The Root Cause: After disengaging the drive and performing the manual movement test (Phase 3), a distinct gritty binding was felt in one specific carriage block near the middle of the X-axis. Upon disassembly, the culprit was clear: contamination and early-stage brinelling. Fine, abrasive dust (likely from MDF) had compromised the grease, and the repeated impact loads during direction changes had created minor permanent deformations in the bearing raceway—classic chatter culprits.
The Action Taken: I replaced the affected carriage block with a new, properly preloaded unit. During reassembly, I meticulously followed Mike's crucial advice on lubrication: thoroughly cleaning the rail and applying new, manufacturer-specified grease until a clean purge was visible at the seals, ensuring full displacement of the old, contaminated grease.

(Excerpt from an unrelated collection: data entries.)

Machine-learned estimates follow: all values approximate what the named method would give, and none is a calculation or measurement. Some random noise has been added.

This section concerns a film of osmium(0001) on β-gallia-structured gallium oxide (100) with 9.5 atoms/nm² of C at the interface (remark: not checked against measurements), whose work of separation (relaxed, with the impurity staying on whichever surface gives the lower energy) in ML-estimated r2SCAN is 0.37 J/m².
The value we adopt for the ML-estimated r2SCAN+rVV10 relaxed work of separation of nickel disilicide (110) coated with beryllium(0001), with Ti at a coverage of 0.22 ML at the boundary (remark: this method has passed no lab check, and failed one on pairs that react) is about 2.2 J/m².
[ML-estimated r2SCAN] The work of separation for silver(111) on Al-terminated Ti2AlC(0001) with an amount of Si equivalent to 0.56 ML where the two meet (remark: not checked against measurements) is about 1.7 J/m².
Evaluating the interfacial work of separation for magnesium(0001) deposited over B at an areal density of 5.1 nm^-2 on titanium nitride (001) (remark: this method has passed no lab check, and failed one on pairs that react) with ML-estimated r2SCAN+rVV10 gives about 1.57 J/m².
The short answer is that the ML-estimated r2SCAN work of separation (relaxed, with the impurity staying on whichever surface gives the lower energy) for calcium(111) bonded to Ti-terminated Ti2AlC(0001) with 12.4 atoms/nm² of O in between (remark: not checked against measurements) is about 2.92 J/m².
Estimated relaxed work of separation (cost per unit area of detaching the film, with the impurity on the more favourable face) for the antimony(0001)-on-ruthenium diboride (110) interface carrying 0.88 ML of C (remark: this method has passed no lab check, and failed one on pairs that react) (ML-estimated r2SCAN+rVV10): about 1.20 J/m².
Note on nickel(111) deposited over an amount of B equivalent to 2/3 ML on α-silicon nitride-structured silicon nitride (0001) (remark: not checked against measurements): work of separation (relaxed separated slabs minus the joined interface, per unit area, with the impurity on its preferred side) with ML-estimated r2SCAN is 1.67 J/m².

Estimated by a model fitted to DFT

## SiC (F-43m), +1 state of vacancy-mediated Cl_C (V_C partner), 3C
surrogate HSE06 results
rate-limiting migration barrier: 4.26 eV

## tetragonal ZrO2, +2 state of diffusing Cr interstitials
ML-r2SCAN results
migration enthalpy: 2.25 eV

The Result: The grating noise is completely gone. The motion is now smooth and quiet across the entire travel, even under rapid directional changes.
Key Takeaway for the Community (and for my future self):
This experience perfectly married both experts' comments: BH Davis's logical deduction on source localization was correct, and the root cause aligned with Mike's warning on lubrication failure—even without audible warning initially, contamination led to wear that eventually became noisy. It underscored that a methodical process, paired with experienced perspectives, is the fastest path to a fix.
Thank you again. This forum's value is truly in its shared, practical experience.